Crews complete work to divert Borland Creek back to its original flow bed near Pigeon Road in 150 Mile House on Tuesday, April 28. (Monica Lamb-Yorski photo - Williams Lake Tribune)

Cariboo landscape is changing as freshet evolves: MOTI manager

As of Monday there are 35 road closures

There are now 157 flood-impacted road sites in the Cariboo Transportation District, stretching from Cache Creek to Quesnel, said the region’s ministry of transportation manager.

“As of yesterday we had 35 road closures,” Todd Hubner told the Tribune Tuesday.

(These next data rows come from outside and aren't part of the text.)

Relaxed point defects in SiO2 (P3121)

Each is one defect in a periodic cell, named by the atoms that it adds and removes. Nearby atoms may have rearranged, and its site needn't be the most stable one. Unless it was free, the lattice is the bulk crystal's, which may come from another functional.

One O vacancy (O53Si27), relaxed in r2SCAN:
80
Lattice="7.3865 -4.2646 -5.4197 0 8.5292 -5.4197 7.3865 4.2646 5.4197" pbc="T T T"
O 8.638 3.389 -8.466
O 5.703 4.897 -7.913
Si 8.678 2.239 -7.323
Si 11.131 6.349 -7.282
Si 6.19 6.261 -7.204
O 5.229 1.758 -6.584
O 2.744 5.962 -6.572
O 7.676 6.028 -6.613
O 7.662 2.649 -6.134
O 10.135 6.775 -6.083
O 5.208 6.682 -6.002
Si 11.162 2.369 -5.476
Si 6.266 2.236 -5.439
Si 3.731 6.469 -5.397
Si 8.678 6.533 -5.444
O 10.675 3.724 -4.755
O 3.198 7.872 -4.815
O 8.153 7.923 -4.821
O 13.064 7.852 -4.777
O 5.686 3.525 -4.663
O 8.263 -1 -4.479
O 6.493 1.003 -4.427
O 11.223 1.188 -4.37
O 13.628 5.325 -4.295
O 8.747 5.427 -4.264
O 3.807 5.352 -4.234
Si 2.229 8.709 -3.811
Si 7.284 -0.101 -3.567
Si 4.743 4.228 -3.555
Si 9.688 4.29 -3.608
Si 7.229 8.526 -3.642
Si 12.136 8.504 -3.623
O 8.759 3.115 -3.006
O 6.305 7.363 -3.016
O 6.201 -1.076 -2.874
O 11.225 -0.986 -2.938
O 3.777 3.133 -2.872
O 11.205 7.379 -2.945
O 13.892 3.188 -2.752
O 0.858 5.106 -2.569
O 3.177 9.326 -2.64
O 3.27 0.59 -2.464
O 8.165 9.118 -2.466
O 8.177 0.618 -2.432
O 5.684 4.89 -2.417
O 10.588 4.891 -2.41
Si 3.77 1.954 -1.768
Si 8.702 2.011 -1.822
Si 6.238 6.282 -1.817
Si 11.146 6.264 -1.778
Si 8.679 10.492 -1.803
Si 13.706 1.971 -1.712
O 2.76 6.284 -1.264
O 5.261 1.746 -1.188
O 10.174 1.784 -1.203
O 7.694 6.04 -1.163
O 5.186 10.284 -1.211
O 0.307 1.539 -0.965
O 5.253 6.848 -0.666
O 2.779 2.359 -0.56
O 12.645 2.442 -0.587
O 7.709 2.519 -0.649
O 10.162 6.762 -0.599
O 7.658 10.973 -0.643
Si 11.158 2.236 -0.004
Si 6.244 2.273 -0.015
Si 8.693 6.515 0.019
Si 6.186 10.733 -0.02
Si 1.398 1.929 0.189
O 10.634 3.615 0.645
O 5.696 3.654 0.609
O 8.182 7.894 0.671
O 11.179 1.095 1.142
O 6.304 1.163 1.159
O 8.756 5.377 1.169
Si 9.702 4.236 1.809
Si 4.788 4.35 1.752
Si 7.289 8.576 1.83
O 8.767 3.1 2.471
O 5.763 4.976 2.875

Relaxed structures from a DFT study of the aqueous cleavage of the Si-O bond of Si(OSiH3)2(OH)-OSiH3 (a cluster model of SiO2) by HCl; 3 further explicit waters, its parts already together

They can include metastable forms and fragments. Learned potentials proposed many of the starting structures.

The reactants' complex (1 Cl, 17 H, 7 O and 4 Si atoms, singlet), relaxed in B3LYP-D4 in a continuum of water:
29
pbc="F F F"
O -0.793 1.369 0.691
Si -0.946 -0.17 0.174
O -0.006 -0.39 -1.156
Si -0.205 -0.364 -2.81
O -0.5 -1.223 1.302
Si 0.388 -1.97 2.469
O -2.483 -0.404 -0.268
Si -3.822 -1.363 -0.355
Cl 1.197 1.706 2.96
O 2.758 -0.511 -0.492
O 2.696 1.884 0.39
O 0.812 2.889 -1.016
H -0.202 1.523 1.48
H 1.148 -0.286 -3.401
H -1.013 0.815 -3.197
H -0.886 -1.605 -3.242
H 0.099 -3.422 2.382
H -0.011 -1.468 3.802
H 1.832 -1.741 2.235
H -3.805 -2.107 -1.636
H -5.016 -0.49 -0.294
H -3.827 -2.316 0.78
H 2.261 1.837 1.306
H 1.814 -0.646 -0.719
H 2.951 -1.154 0.209
H 2.001 2.348 -0.217
H 2.772 0.909 0.053
H 0.077 2.496 -0.491
H 0.708 3.85 -0.939

The products' complex (1 Cl, 17 H, 7 O and 4 Si atoms, singlet), relaxed in B3LYP-D4 in a continuum of water:
29
pbc="F F F"
O -0.38 1.162 -1.761
Si 0.596 -0.121 -1.66
O 0.005 -1.253 -0.676
Si -0.349 -2.824 -0.301
O 2.039 0.396 -1.175
Si 3.587 0.108 -0.674
O -0.68 0.926 1.951
Si 0.512 -0.025 2.593
Cl 0.817 -0.985 -3.537
O -0.122 2.954 0.338
O -3.031 -0.03 0.929
O -2.939 0.768 -1.646
H -1.384 1.01 -1.771
H -0.588 -3.582 -1.551
H 0.792 -3.413 0.436
H -1.562 -2.832 0.543
H 3.648 -1.187 0.041
H 3.986 1.213 0.224
H 4.471 0.071 -1.862
H 1.767 0.111 1.818
H 0.039 -1.428 2.559
H 0.78 0.355 4.004
H -3.746 0.37 1.448
H -0.148 2.434 -0.497
H 0.788 3.283 0.406
H -0.43 1.725 1.401
H -2.196 0.314 1.331
H -3.045 0.451 -0.708
H -3.228 0.029 -2.204

An intermediate (1 Cl, 17 H, 7 O and 4 Si atoms, singlet), relaxed in B3LYP-D4 in a continuum of water:
29
pbc="F F F"
O 1.166 -1.24 0.942
Si -0.275 -1.379 0.135
O -1.665 -1.392 0.993
Si -3.096 -0.58 1.105
O -0.352 -1.416 -1.501
Si -0.461 -2.42 -2.808
O -0.29 0.475 -0.002
Si -0.26 1.357 -1.448
Cl -0.118 -3.694 0.256
O 2.34 2.778 1.775
O 3.085 0.65 0.264
O -0.056 1.703 2.118
H 1.555 -2.083 1.223
H -4.095 -1.511 1.674
H -3.533 -0.13 -0.239
H -2.949 0.596 1.994
H -1.652 -3.292 -2.707
H -0.598 -1.531 -3.986
H 0.764 -3.238 -2.95
H -1.5 1.119 -2.21
H 0.941 1.023 -2.236
H -0.2 2.766 -0.996
H 2.435 -0.049 0.507
H 2.319 3.563 1.206
H 2.685 2.046 1.2
H -0.206 1.027 0.927
H 3.952 0.279 0.489
H -0.75 2.372 2.227
H 0.814 2.199 2.048

Relaxed structures: LaYAl2O6

In LaYAl2O6, one La atom in 4 was replaced by Sc or Sr. All runs used one cell of 40 atoms, in which the atoms and the lattice relaxed.

Sc substituting for La in LaYAl2O6 (Imm2), 1 in 4, relaxed in PBEsol (Quantum ESPRESSO):
{"group": "Fmm2", "cell": {"a": 10.512, "b": 14.922, "c": 10.56}, "sites": [["Al", "8c", 0, 0.1224, 0.5062], ["Al", "8c", 0, 0.1238, 0.9965], ["Al", "16e", 0.2476, 0.1233, 0.7483], ["La", "4a", 0, 0, 0.2498], ["La", "8b", 0.25, 0.25, 0.0021], ["O", "4a", 0, 0, 0.0313], ["O", "4a", 0, 0, 0.5596], ["O", "8b", 0.25, 0.25, 0.2822], ["O", "8c", 0, 0.2482, 0.9543], ["O", "8d", 0.2499, 0, 0.2046], ["O", "16e", 0.1215, 0.1497, 0.6291], ["O", "16e", 0.1218, 0.1432, 0.1271], ["O", "16e", 0.1221, 0.097, 0.8702], ["O", "16e", 0.1302, 0.1025, 0.3831], ["Sc", "4a", 0, 0, 0.7674], ["Y", "8c", 0, 0.2496, 0.2413], ["Y", "8d", 0.2472, 0, 0.9931]]}

Sr substituting for La in LaYAl2O6 (Imm2), 1 in 4, relaxed in PBEsol (Quantum ESPRESSO):
{"group": "Fmm2", "cell": {"a": 10.559, "b": 14.948, "c": 10.639}, "sites": [["Al", "8c", 0, 0.124, 0.501], ["Al", "8c", 0, 0.1247, 0.9989], ["Al", "16e", 0.249, 0.1243, 0.7496], ["La", "4a", 0, 0, 0.2514], ["La", "8b", 0.25, 0.25, 0.5], ["O", "4a", 0, 0, 0.0301], ["O", "4a", 0, 0, 0.5253], ["O", "8b", 0.25, 0.25, 0.2785], ["O", "8c", 0, 0.2496, 0.4575], ["O", "8d", 0.2466, 0, 0.207], ["O", "16e", 0.12, 0.145, 0.1307], ["O", "16e", 0.1213, 0.1454, 0.6292], ["O", "16e", 0.1293, 0.106, 0.3797], ["O", "16e", 0.1318, 0.1071, 0.8824], ["Sr", "4a", 0, 0, 0.7512], ["Y", "8c", 0, 0.2495, 0.7426], ["Y", "8d", 0.2495, 0, 0.9924]]}

Relaxed structures: Sn2SSe

In a sheet of Sn2SSe, a fraction x of the Se atoms was replaced by Te. Every composition used one cell of 8 atoms with 2 of these sites, and the atoms and the in-plane lattice relaxed.

A sheet of Sn4S2TeSe, unstable to distortion according to a learned potential, relaxed in PBE (GPAW):
8
Lattice="4.32 4.32 0 -4.32 4.32 0 0 0 15.8099" pbc="T T F"
Sn 0 4.32 6.512
Sn 0 0 6.58
S -2.16 2.16 6.633
S 2.16 2.16 6.633
Sn -2.16 2.16 9.208
Sn 2.16 2.16 9.208
Se 0 4.32 9.196
Te 0 0 9.51

Relaxed structures: BaLaO

In BaLaO, every O atom was replaced by N, S or Se. Each began in the structure of BaLaO, and the atoms and the lattice relaxed within its symmetry.

BaLaO (P4/nmm), relaxed in AM05 (VASP):
{"group": "P4/nmm", "origin": 2, "cell": {"a": 4.194, "c": 12.888}, "sites": [["Ba", "2c", 0.25, 0.25, 0.6362], ["La", "2c", 0.25, 0.25, 0.0854], ["O", "2a", 0.25, 0.75, 0]]}

BaLaO (P4/nmm), relaxed in r2SCAN+D3(BJ)-ATM (our DFT code):
{"group": "P4/nmm", "origin": 2, "cell": {"a": 4.191, "c": 13.566}, "sites": [["Ba", "2c", 0.25, 0.25, 0.6398], ["La", "2c", 0.25, 0.25, 0.0839], ["O", "2a", 0.25, 0.75, 0]]}

BaLaO (P4/nmm), relaxed in HSE12s (our DFT code):
{"group": "P4/nmm", "origin": 2, "cell": {"a": 4.21, "c": 13.619}, "sites": [["Ba", "2c", 0.25, 0.25, 0.6414], ["La", "2c", 0.25, 0.25, 0.0819], ["O", "2a", 0.25, 0.75, 0]]}

BaLaN (P4/nmm), relaxed in AM05 (VASP):
{"group": "P4/nmm", "origin": 2, "cell": {"a": 4.557, "c": 8.945}, "sites": [["Ba", "2c", 0.25, 0.25, 0.6645], ["La", "2c", 0.25, 0.25, 0.0947], ["N", "2a", 0.25, 0.75, 0]]}

BaLaN (P4/nmm), relaxed in r2SCAN+D3(BJ)-ATM (our DFT code):
{"group": "P4/nmm", "origin": 2, "cell": {"a": 4.609, "c": 8.911}, "sites": [["Ba", "2c", 0.25, 0.25, 0.6674], ["La", "2c", 0.25, 0.25, 0.0944], ["N", "2a", 0.25, 0.75, 0]]}

BaLaN (P4/nmm), relaxed in HSE06 (our DFT code):
{"group": "P4/nmm", "origin": 2, "cell": {"a": 4.62, "c": 9.333}, "sites": [["Ba", "2c", 0.25, 0.25, 0.6647], ["La", "2c", 0.25, 0.25, 0.0872], ["N", "2a", 0.25, 0.75, 0]]}

BaLaN (P4/nmm), relaxed in HSE12s (our DFT code):
{"group": "P4/nmm", "origin": 2, "cell": {"a": 4.62, "c": 9.317}, "sites": [["Ba", "2c", 0.25, 0.25, 0.665], ["La", "2c", 0.25, 0.25, 0.0872], ["N", "2a", 0.25, 0.75, 0]]}

BaLaN (P4/nmm), relaxed in BLYP (SIESTA):
{"group": "P4/nmm", "origin": 2, "cell": {"a": 4.704, "c": 9.119}, "sites": [["Ba", "2c", 0.25, 0.25, 0.6566], ["La", "2c", 0.25, 0.25, 0.0934], ["N", "2a", 0.25, 0.75, 0]]}

Relaxed structures: Ga2O3

Films of Ga2O3 with (10-11) faces were cut to different thicknesses. Each has the bulk's composition, and bare surfaces. The in-plane lattice was held at the bulk's, and all atoms relaxed.

The (10-11) surface of Ga2O3 (R-3c), 4.1 Å film, relaxed in PBEsol (VASP):
10
Lattice="5.0057 0 0 -2.5028 4.7132 0 0 0 16.6904" pbc="T T F"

Describing the situation as ‘dynamic,’ he noted it ebbs and flows from really good days where MOTI opens six roads and doesn’t have any closures and then the following day they open three and have six close in other areas.

The landscape is changing as freshet evolves, he noted.

“We’ve made what I would consider significant progress, particularly on the low elevation sites. When you look at the 150 Mile House subdivision we’ve got Huston re-established, Mission Road on the south side is re-established and we have Borland Creek back into its channel by the bridge on Pigeon Road.”

Even there, while they have made progress, Pigeon Road has not re-opened at the Borland Creek bridge yet, as there is still work that needs to be done.

The water levels are going down, compared to last week, and once that happens MOTI can do damage assessments before it re-opens some routes again.

“We are looking to make sure the pavement hasn’t been undercut and making sure our culverts are in good condition as well as our bridge structures.”

Many of the bridges have undergone a lot of stress in many instances at their foundations where water has been high and rushing.

They will be checking adjacent to the bridges and around them as well.

The mobilization has been a ‘real testament’ to Dawson Road Maintenance, Emcon Services Inc. and many local contractors, Hubner said, noting there are 100 pieces of equipment out there on the roads.

Support from MOTI is also going to agencies and municipalities, such as Williams Lake which is dealing with flooding, road washouts, erosion and damage to the sewer sytem.

“We’ve provided them with some rip-rap to aid their efforts there.”

Through Drive BC, the ministry is attempting to provide real-time messaging to the public because the road network is important to everybody, he added.

“Thankfully enough our numbered routes remained open. We have had a few challenges along the way, but we haven’t really had any significant closure of highways. It’s the side road network that has undergone a lot of stress.”

A priority remains to get access back to residents as quickly as possible, he said.